The temple itself, located at the centre, is an architectural wonder given its time. It is like a gigantic square cross with projecting angles between the arms – a square hollow shaft that rises above the three terraces that taper up to the central shrine. The terraces enclosed by parapet walls bear the load of the central shrine built on top of the square hollow shaft that rises vertically. The hollow shaft shows that the architect had a pre-meditated idea of a grand, lofty height to be sustained by the terraces, which were designed to provide the basement and the four rectangular shrines at cardinal points with the necessary strength to sustain the main shrine towering above them. The upper part of the temple is missing, but it can easily be imagined what an exquisite thing it must have been with its imposing tapering crest. The builders of this monumental structure must have been men of taste, as can be seen from the terrace walls decorated with terracotta plaques depicting not gods and goddesses but the life of the common people. Unlike the 63 stone images mostly of the Brahmanical pantheon on the basement wall, these terracotta plaques are a real aesthetic intimate glance into pleasure-giving an intimate contemporary life. These plaques, some two thousand of them – are arranged in double rows separated by a projecting ornamental cornice.

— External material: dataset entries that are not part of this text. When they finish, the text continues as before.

DFT results

Calculations on MnZrBr6 (P-31c) with r2SCAN+U+rVV10 yield a theoretical bandgap energy of 2.65 eV.
Calculations on ScZrNiPt (F-43m) with r2SCAN meta-GGA yield a theoretical bandgap energy of 0.00 eV.
With HSE06 hybrid DFT, we obtain for C18H17BrN2O2 (P21) a theoretical bandgap energy of 4.07 eV.
With r2SCAN meta-GGA, we obtain for CdInSnS4 (Imma) a theoretical bandgap energy of 0.00 eV.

First-principles data

| crystal | symmetry | method | result |
|---|---|---|---|
| Al3NPAs | P3m1 | DFT-PBEsol | elastic stiffness coefficient c44 36.82 GPa; Poisson's ratio (Voigt–Reuss–Hill average) 0.323; empirical Vickers hardness estimate 5.734 GPa; polycrystalline longitudinal sound velocity 6.779 km/s; transverse sound velocity v_t of the polycrystalline aggregate 3.469 km/s; Debye temperature derived from elastic moduli 444.7 K |
| Mg2HgS3 | P3m1 | MACE-MPA-0 (machine-learned potential) | elastic stiffness coefficient c44 15.90 GPa |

{"formula": "MoSn₂", "sg": "P6₂22", "xc": "PET-OMAD-S (machine-learned potential)", "E_form [eV per atom]": 0.10}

DFT results

Crystal, Space group, System, Theory, Remark, ΔH_f [eV per atom]
LaY2RhPd2Al3, Amm2, -, DFT-PBEsol, -, -0.85
Ni3CuPt6Ru6, Fmm2, -, r2SCAN+rVV10, -, 0.10
SnGaPu, P6/mmm, -, AM05, -, -0.34
Rb2KAu3Sb2, R-3m, -, DFT-r2SCAN, -, -0.54
Sn6ScCa, P4/mmm, -, DFT-r2SCAN, -, -0.30
Au6TiY, P1, P1 order with 67% unlike pairs, DFT-HSE06, doubtful: it includes the strain energy of another functional's geometry, -0.50
MoHfSi3C5, P3m1, -, RPA@r2SCAN, -, 0.00
SnSr2Sb2, Immm, -, DFT-r2SCAN, -, -0.87
Ga5PAs3Sb, Imm2, -, r2SCAN+rVV10, -, -0.38
Ga2Al2P3Sb, R3m, -, DFT-r2SCAN, -, -0.45
MoHf4, R-3m, -, RPA@r2SCAN, -, 0.05
C10H6F6N2O2, P-1, -, rVV10, -, -0.75
MoWN2, P-6m2, -, r2SCAN+D3(BJ), -, -0.36
AgCaAs2, P4/nmm, -, DFT-r2SCAN, doubtful: it relaxed to a cell whose proportions differ from the given one's by over 8%, -0.55
Li4SiGeS6, P1, -, PET-OMat-S (machine-learned potential), -, -0.99
ScCa2O3F, P4/nmm, -, DFT-PBEsol, -, -3.35
Hg2GeSe4, I-42m, -, rVV10, doubtful: it includes the strain energy of another functional's geometry, -0.14
CrFe2Si3, Cmmm, -, DFT-HSE06, doubtful: it includes the strain energy of another functional's geometry, 0.05
Ni4Co3W, I4/mmm, -, MACE-MPA-0 (machine-learned potential), -, -0.01
Mn4GaAl3, Pmmm, spins ferromagnetic, DFT-PBEsol, -, -0.23
Cu7Hg, Fm-3m, -, DFT-HSE06, doubtful: it includes the strain energy of another functional's geometry, 0.07
Al2CuNiIr2, P4mm, -, DFT-PBEsol, -, -0.52
Cd3ZnS3Te, P3m1, -, DFT-HSE06, -, -0.68
C10H10Br6IN2P, C2/m, -, HSE06+D3(BJ), doubtful: it includes the strain energy of another functional's geometry, -0.15
NbV7C8, P3m1, -, DFT-PBEsol, -, 0.01
Ta5Nb3, P4/mmm, -, DFT-PBEsol, -, 0.00
Al2Cu3Sr, P6/mmm, -, DFT-PBEsol, -, -0.21
ZnAl4As4Se, R3m, -, optB86b-vdW, -, -0.53
Cr2SrO5, P21/m, -, DFT-r2SCAN, -, -2.44
AlRu5Ta4, P4/mmm, -, BEEF-vdW, -, -0.45
Al2CrNb3C2, P3m1, -, DFT-HSE06, -, -0.38
TiRuPt2Si5, P3m1, -, DFT (LDA), doubtful: it includes the strain energy of another functional's geometry, -0.57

Excavation in the winter of 1982 under a UNESCO programme unexpectedly unearthed the partly damaged upper body of an enormous life-size bronze Buddha image from a monastic cell which originally must have been over eight feet tall and therefore, the largest bronze image so far discovered in the Northern Indian subcontinent. This partly burnt unique metal icon represents a splendid specimen of the mature Pala art of the 9th century at its best, reminiscent of the Classical Gupta art for its refinement and delicacy of features.
Historically and architecturally, Somapura Mahavihara is a treasured heritage of the world. It introduced for the first time in ancient Asia a striking new style of temple architecture on a grand scale which profoundly influenced the subsequent architectural style of the Far East, particularly noticeable at Pagan in Myanmar and the Chandi Loro Jongrang and Chandi Sewu temples in Central Java.
For its striking architectural and historical importance UNESCO in 1980 included Paharpur Mahavihara, together with the magnificent group of Mosques in the city of Bagerhat, representing two totally separate and different epochs in its list of World Heritage sites and the international campaign for their preservation.
The Somapura Vihara in its heyday must have been a great place humming with the voices of the pupils who came to this centre of excellence. Tibetan sources claim that the famous Buddhist scholar Dipankara Sri Jnana Atisa of Vikrampur lived for several years in this monastery. His spiritual preceptor, Ratnakara Shanti, is also believed to have spent some time here.